* _Problems to solve_
1 – Using the source text, explain in one to three sentences why the annual inflation rate on the Bank of Japan's favored index was so much higher in April than one month earlier.
2 – According to the source text, what inflation rate did the average forecasts in the Bank of Japan's March survey give for 2017?

* _Source text_
+ + + + + + +
Japan Real Time Charts and Data

Edward Hugh is only able to update this blog from time to time, but he does run a lively Twitter account with plenty of Japan related comment. He also maintains a collection of constantly updated Japan data charts with short updates on a Storify dedicated page Is Japan Once More Back in Deflation?

Friday, June 20, 2014

Will Japan Re-enter Deflation in April 2015?

Reading the most recent statements from Bank of Japan Governor Haruhiko Kuroda or Finance Minister Taro Aso you would get the impression that the days of deflation are now well and truly numbered in Japan. Martin Schulz, economist at Fujitsu Research Institute in Tokyo, goes even further. “Deflation is over in Japan,” he told Bloomberg Television First Up’s Angie Lau . Even Japan’s industrial leaders now believe inflation is here to stay: the country’s inflation rate will be 1.5 percent in the spring of 2015, and 1.7 percent in 2017, according to average forecasts in a Bank of Japan survey conducted in March this year.

But is such optimist justified? According to the Bank of Japan's favored index, which includes energy but not the cost of fresh food, inflation stood at an annual 3.2% in April. Sounds good if what you want to do is generate inflation.


But before getting too excited, it is worth bearing in mind that inflation one month earlier has stood at only 1.3% on the same measure. The difference between months is, naturally, the result of the impact of the 3% sales tax hike which came into force on 1 April. Without that, inflation would have been much lower since the base effect of the 20% yen devaluation is now starting to work its way out of the calculation. Indeed stripping out energy costs (which are the principal knock on cost effect of the devalued yen), inflation in April was but 2.3%, notably below the size of the tax hike. So the question which should be being asked is what will the level of annual inflation be in April 2015, assuming that is there are no further yen devaluations or tax hikes to help push the number back up again? Analysts at Credit Suisse seem pretty clear (see chart below), we’ll be back in deflation again.
+ + + + + + +
* _Input data_
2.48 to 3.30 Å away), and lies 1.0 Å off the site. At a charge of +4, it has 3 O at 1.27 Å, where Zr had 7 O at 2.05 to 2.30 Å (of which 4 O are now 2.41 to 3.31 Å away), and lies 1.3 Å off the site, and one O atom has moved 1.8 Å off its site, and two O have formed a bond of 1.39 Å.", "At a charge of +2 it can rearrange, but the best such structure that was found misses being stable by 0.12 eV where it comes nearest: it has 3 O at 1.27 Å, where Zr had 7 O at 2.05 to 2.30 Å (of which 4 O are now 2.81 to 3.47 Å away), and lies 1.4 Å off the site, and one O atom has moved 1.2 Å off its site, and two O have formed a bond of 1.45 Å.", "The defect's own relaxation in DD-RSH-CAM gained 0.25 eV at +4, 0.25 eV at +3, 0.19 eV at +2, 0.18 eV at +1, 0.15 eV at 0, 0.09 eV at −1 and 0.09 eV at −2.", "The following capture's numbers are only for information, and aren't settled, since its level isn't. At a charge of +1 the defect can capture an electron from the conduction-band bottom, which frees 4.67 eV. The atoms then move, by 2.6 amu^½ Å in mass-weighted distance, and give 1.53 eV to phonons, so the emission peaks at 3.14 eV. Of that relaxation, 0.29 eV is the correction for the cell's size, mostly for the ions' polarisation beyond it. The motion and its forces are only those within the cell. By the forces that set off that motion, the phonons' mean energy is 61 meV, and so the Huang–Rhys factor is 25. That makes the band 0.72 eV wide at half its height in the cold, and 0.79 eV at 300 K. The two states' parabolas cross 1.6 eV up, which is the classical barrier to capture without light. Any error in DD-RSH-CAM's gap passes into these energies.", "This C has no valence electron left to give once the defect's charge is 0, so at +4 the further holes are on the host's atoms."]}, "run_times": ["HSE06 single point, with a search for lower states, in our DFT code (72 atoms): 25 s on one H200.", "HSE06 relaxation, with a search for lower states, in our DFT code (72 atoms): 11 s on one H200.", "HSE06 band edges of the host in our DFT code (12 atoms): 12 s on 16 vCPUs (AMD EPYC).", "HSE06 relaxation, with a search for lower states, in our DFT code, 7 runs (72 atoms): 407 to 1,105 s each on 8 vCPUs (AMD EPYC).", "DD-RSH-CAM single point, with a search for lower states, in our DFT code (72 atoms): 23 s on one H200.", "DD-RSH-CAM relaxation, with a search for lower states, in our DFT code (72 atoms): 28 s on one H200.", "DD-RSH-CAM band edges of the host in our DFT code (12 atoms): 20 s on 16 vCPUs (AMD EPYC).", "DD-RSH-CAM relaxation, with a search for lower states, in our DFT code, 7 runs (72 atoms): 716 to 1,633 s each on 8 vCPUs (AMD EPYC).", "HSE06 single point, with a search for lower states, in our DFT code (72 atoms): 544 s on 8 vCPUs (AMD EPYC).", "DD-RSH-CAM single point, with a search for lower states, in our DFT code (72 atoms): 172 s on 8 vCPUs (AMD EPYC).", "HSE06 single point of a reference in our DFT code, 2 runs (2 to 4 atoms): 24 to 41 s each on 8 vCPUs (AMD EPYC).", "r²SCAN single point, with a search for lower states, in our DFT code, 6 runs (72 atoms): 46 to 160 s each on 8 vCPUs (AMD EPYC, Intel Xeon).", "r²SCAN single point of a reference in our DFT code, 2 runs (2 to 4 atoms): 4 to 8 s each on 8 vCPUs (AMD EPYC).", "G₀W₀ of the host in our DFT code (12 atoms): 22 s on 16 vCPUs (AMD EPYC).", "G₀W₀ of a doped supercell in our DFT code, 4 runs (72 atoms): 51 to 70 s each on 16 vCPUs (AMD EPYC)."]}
+ + + + + + +
* _Task solutions_
1 – The difference between the two months is the result of the 3% sales tax hike, which came into force on 1 April. Without that hike, inflation would have been much lower, since the base effect of the 20% yen devaluation is starting to work its way out of the calculation.

2 – 1.7 percent